Romain Bourdais, Jean Buisson, Didier Dumur, Hervé Guéguen, Daniel Moroscan

In this chapter, we propose a distributed model predictive control scheme based on the Dantzig-Wolfe decomposition to control a collection of linear dynamical systems coupled by linear global constraints. The resulting structure is composed of one optimization agent for each system, and another one that has to ensure that the global constraints are fulfilled. The global solution of the problem is found in a finite number of iterations.
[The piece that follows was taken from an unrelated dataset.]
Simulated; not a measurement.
{"formula": "C26H27NO4", "space_group": "P1", "property": "spin–orbit splittings at the band edges", "method": {"name": "r²SCAN with spin–orbit coupling", "program": "dft", "known_error": "In our tests on 11 semiconductors with no atom heavier than tellurium, r²SCAN's split-off energies were typically 5% under the measured ones (in Carrier and Wei, arXiv:cond-mat/0403409), while its gaps are usually too narrow, and its spin splittings have had only one test against measurement (Sakano et al., arXiv:1205.3005)."}, "notes": ["The bands, and so the gap, were made self-consistent with spin–orbit coupling, with no atom moved.", "Coordinates of k are in the reciprocal axes of the conventional cell.", "The remaining notes are on the crystal's structure and ground state.", "In a crystal of molecules, the gap in r²SCAN+rVV10 was typically 35 to 45% narrower than by G₀W₀ in our tests."], "structure": {"cell": {"a": 5.947, "b": 8.987, "c": 10.822, "alpha": 74.53, "beta": 72.79, "gamma": 76.1}, "sites": [["C", "1a", 0, 0, 0], ["C", "1a", -0.0182, 0.047, 0.5137], ["C", "1a", -0.0037, 0.8998, 0.491], ["C", "1a", 0.1027, 0.461, 0.601], ["C", "1a", 0.1071, 0.4812, 0.4584], ["C", "1a", 0.1168, 0.5277, 0.1905], ["C", "1a", 0.2652, 0.5705, 0.3607], ["C", "1a", 0.2682, 0.5975, 0.2284], ["C", "1a", 0.5163, 0.7894, 0.1664], ["C", "1a", 0.5232, 0.7933, 0.7935], ["C", "1a", 0.5839, 0.2218, 1.0013], ["C", "1a", 0.6049, 0.133, 0.4551], ["C", "1a", 0.6152, 0.2265, 0.7631], ["C", "1a", 0.6192, -0.0148, 0.4323], ["C", "1a", 0.6694, 0.5707, 0.6986], ["C", "1a", 0.6746, 0.172, 0.113], ["C", "1a", 0.6999, 0.1617, 0.8882], ["C", "1a", 0.7715, 0.3236, 0.5244], ["C", "1a", 0.7865, 0.165, 0.4955], ["C", "1a", 0.8149, 0.8686, 0.4495], ["C", "1a", 0.8645, 0.425, 0.6923], ["C", "1a", 0.8843, 0.0624, 0.112], ["C", "1a", 0.908, 0.0492, 0.8888], ["C", "1a", 0.9552, 0.4145, 0.422], ["C", "1a", 0.9632, 0.4373, 0.2872], ["C", "1a", 0.984, 0.4937, 0.0144], ["H", "1a", 0.0263, 0.5336, 0.9073], ["H", "1a", 0.0207, 0.3655, 0.0408], ["H", "1a", 0.1203, 0.0716, 0.5478], ["H", "1a", 0.147, 0.5629, 0.6189], ["H", "1a", 0.1599, 0.9116, 0.0009], ["H", "1a", 0.1484, 0.8092, 0.507], ["H", "1a", 0.2385, 0.3612, 0.6288], ["H", "1a", 0.3815, 0.6223, 0.3911], ["H", "1a", 0.3541, 0.7556, 0.8499], ["H", "1a", 0.3833, 0.8612, 0.2309], ["H", "1a", 0.4254, 0.3117, 1.0006], ["H", "1a", 0.4513, 0.2241, 0.4416], ["H", "1a", 0.4465, 0.3103, 0.7829], ["H", "1a", 0.505, 0.8704, 0.699], ["H", "1a", 0.4776, 0.9617, 0.4], ["H", "1a", 0.5851, 0.8507, 0.8508], ["H", "1a", 0.5782, 0.1327, 0.7291], ["H", "1a", 0.5969, 0.8645, 0.075], ["H", "1a", 0.6559, 0.7217, 0.2163], ["H", "1a", 0.583, 0.2211, 0.1997], ["H", "1a", 0.5944, 0.3925, 0.517], ["H", "1a", 0.7946, 0.5355, 0.0551], ["H", "1a", 0.8261, 0.754, 0.431], ["H", "1a", 0.8448, 0.3848, 0.259], ["H", "1a", 0.8898, 0.3837, 0.7927], ["H", "1a", 0.9567, 0.0251, 0.1984], ["H", "1a", 0.9991, 0.003, 0.8004], ["O", "1a", 0.1337, 0.5597, 0.0587], ["O", "1a", 0.4049, 0.6902, 0.1289], ["O", "1a", 0.5019, 0.603, 0.6484], ["O", "1a", 0.7043, 0.6577, 0.7719], ["N", "1a", 0.8023, 0.2977, 0.6586]], "relaxed_in": "r²SCAN+rVV10", "starting_structure": "a measured one from the Crystallography Open Database"}, "values": {"r²SCAN_gap_without_the_coupling_eV": 3.63, "r²SCAN_gap_with_the_coupling_eV": 3.63, "valence_top_at": "near k = (0.04, 0.5, 0.5)", "conduction_bottom_at": "zone-boundary point k = (0, 0.5, 0)", "valence_spin_splitting_meV": 0, "valence_spin_splitting_coefficient_α_eV_Å": "under 0.05", "conduction_spin_splitting_meV": 0, "conduction_spin_splitting_coefficient_α_eV_Å": "under 0.05"}, "ground_state": {"method": "r²SCAN+rVV10", "program": "dft", "energy_above_hull_meV_per_atom": 193, "magnetic_order": "none"}, "notes_on_the_results": {"notes": ["Without the coupling, neither edge is a threefold level that lies clear of the other bands, so no split-off energy is given.", "Spins at the valence edge: the band's two branches lie within 1 meV of each other. Near the zone-boundary point k = (0, 0.5, 0.5) they have no splitting that is linear in k, or one with a coefficient under 0.05 eV Å.", "Spins at the conduction edge: the band's two branches lie within 1 meV of each other. Near the zone-boundary point k = (0, 0.5, 0) they have no splitting that is linear in k, or one with a coefficient under 0.05 eV Å.", "The remaining notes are on the crystal's structure and ground state.", "Its volume ends 6% smaller than in the measured structure from which it began. The calculation leaves out thermal and zero-point expansion."]}, "run_times": {"this_property": ["r²SCAN single point, 2 runs (58 atoms): 10 s (20 k-points) and 31 s (84 k-points) on 16 vCPUs (AMD EPYC).", "r²SCAN single point with band energies, 2 runs (58 atoms, 20 k-points): 15 s (bands at 14 k-points) and 41 s (bands at 84 k-points) on 16 vCPUs (AMD EPYC).", "r²SCAN+SOC single point with band energies (58 atoms, 20 k-points, with a search for the band edges over many further k-points): 2.6 min on 16 vCPUs (AMD EPYC).", "Together these used 67 vCPU-minutes."]}}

Matthias A. Müller and Frank Allgöwer

In this chapter, we describe a distributed MPC algorithm for cooperative control of a network of systems which are coupled by constraints and pursue a common, cooperative control objective. The proposed DMPC algorithm cannot only be used for classical control objectives such as set point stabilization, but also for more general cooperative control tasks such as consensus and synchronization problems. Possible application fields include teams of mobile robots, formation flight of aircrafts, as well as satellite control.

Eduardo Camponogara

This chapter presents existing models and distributed optimization algorithms for model predictive control (MPC) of linear dynamic networks (LDNs). The models consist of networks of subsystems with deterministic and uncertain dynamics subject to local and coupling constraints on the control and output signals. The distributed optimization algorithms are based on gradient-projection, subgradient, interior-point, and dual strategies that depend on the nature of the couplings and constraints of the underlying networks. The focus will be on a class of LDNs in which the dynamics of the subsystems are influenced by the control signals of the upstream subsystems with constraints on state and control variables. A distributed gradient-based algorithm is presented for implementing an interior-point method distributively with a network of agents, one for each subsystem.

Giulio Betti, Marcello Farina, Riccardo Scattolini

The Distributed Predictive Control (DPC) algorithm presented in this chapter has been designed for control of an overall system made by linear discrete time dynamically interconnected subsystems. The underlying rationale is that each subsystem knows in advance the future state and input trajectories of the other subsystems and guarantees that its actual trajectories lie within certain bounds in the neighborhood of the reference ones. This method enjoys the following properties: (i) state and input constraints can be considered; (ii) convergence is guaranteed; (iii) it is not necessary for each subsystem to know the dynamical models of the other subsystems; (iv) the transmission of information is limited.